According to the blog text, in which field is greater knowledge always and indisputably good?

_Text excerpt_:
----------

Monday, August 19, 2013

'Such omniscience ... would extinguish its soul'

In science greater knowledge is always and indisputably good; it is by no means so throughout all human existence. We know it from art proper, where achievement and great factual knowledge, or taste, or intelligence, are in no way essential companions; if they were, our best artists would also be our most learned academics. We can know it by reducing the matter to the absurd, and imagining that God, or some Protean visitor from outer space, were at one fell swoop to grant us all knowledge. Such omniscience would be worse than the worst natural catastrophe, for our species as a whole; would extinguish its soul, lose it all pleasure and reason for living.
John Fowles, The Tree (1979)

Saturday, August 17, 2013

Why should there not be a handle?

It is characteristic of the spirited man that he takes an expansive view of the boundary of his own stuff--he tends to act a though any material things he uses are in some sense properly his, while he is using them--and when he finds himself in public spaces that seem contrived to break the connection between his will and his environment, as though he had no hands, this brings out a certain hostility in him.  Consider the angry feeling that bubbles up in this person when, in a public bathroom he finds himself waving his hands under the faucet, trying to elicit a few seconds of water from it in a futile rain dance of guessed-at mudras.  This man would like to know :  Why should there not be a handle?  Instead he is asked to supplicate invisible powers.            
 It's true, some people fail to turn off a manual faucet. With its blanket presumption of irresponsibility, the infrared faucet does not merely respond to this fact, it installs it, giving it the status of normalcy.  There is a kind of infantilization at work, and it offends the spirited personality...

----------

_Dataset excerpts_:

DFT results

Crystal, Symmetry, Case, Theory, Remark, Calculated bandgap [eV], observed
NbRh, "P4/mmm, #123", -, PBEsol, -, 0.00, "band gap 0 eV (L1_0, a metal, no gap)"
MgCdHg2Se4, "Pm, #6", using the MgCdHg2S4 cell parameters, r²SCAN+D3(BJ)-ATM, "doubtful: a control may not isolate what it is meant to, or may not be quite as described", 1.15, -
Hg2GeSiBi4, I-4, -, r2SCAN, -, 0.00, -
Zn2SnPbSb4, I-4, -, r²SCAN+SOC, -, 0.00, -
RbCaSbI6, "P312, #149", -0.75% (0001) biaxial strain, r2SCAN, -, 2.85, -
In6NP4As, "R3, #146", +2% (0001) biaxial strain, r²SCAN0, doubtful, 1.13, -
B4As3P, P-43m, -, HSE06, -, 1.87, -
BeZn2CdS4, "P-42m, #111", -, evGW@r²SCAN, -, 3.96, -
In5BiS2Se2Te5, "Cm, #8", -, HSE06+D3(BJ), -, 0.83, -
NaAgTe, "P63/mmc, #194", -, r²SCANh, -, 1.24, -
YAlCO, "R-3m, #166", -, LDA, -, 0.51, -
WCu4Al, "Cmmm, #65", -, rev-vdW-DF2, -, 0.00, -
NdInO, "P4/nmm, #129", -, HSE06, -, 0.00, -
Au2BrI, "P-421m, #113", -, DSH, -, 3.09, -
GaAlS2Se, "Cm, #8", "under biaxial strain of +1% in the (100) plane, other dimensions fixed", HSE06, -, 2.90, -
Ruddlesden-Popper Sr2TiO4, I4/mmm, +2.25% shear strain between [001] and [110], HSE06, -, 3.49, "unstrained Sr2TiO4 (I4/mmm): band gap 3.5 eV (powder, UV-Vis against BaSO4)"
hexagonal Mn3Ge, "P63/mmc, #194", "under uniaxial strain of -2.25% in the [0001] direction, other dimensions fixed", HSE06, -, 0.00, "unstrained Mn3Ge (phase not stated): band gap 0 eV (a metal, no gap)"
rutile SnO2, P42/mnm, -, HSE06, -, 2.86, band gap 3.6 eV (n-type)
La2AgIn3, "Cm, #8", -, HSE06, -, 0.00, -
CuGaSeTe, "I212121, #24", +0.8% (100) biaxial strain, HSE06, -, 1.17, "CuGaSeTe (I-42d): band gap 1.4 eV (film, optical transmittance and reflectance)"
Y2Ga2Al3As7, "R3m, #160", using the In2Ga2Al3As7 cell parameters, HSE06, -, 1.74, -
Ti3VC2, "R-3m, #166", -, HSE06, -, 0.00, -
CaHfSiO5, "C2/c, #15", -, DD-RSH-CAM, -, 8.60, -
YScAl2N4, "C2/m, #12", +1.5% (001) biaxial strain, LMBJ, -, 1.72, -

----------

_Your response_: Science.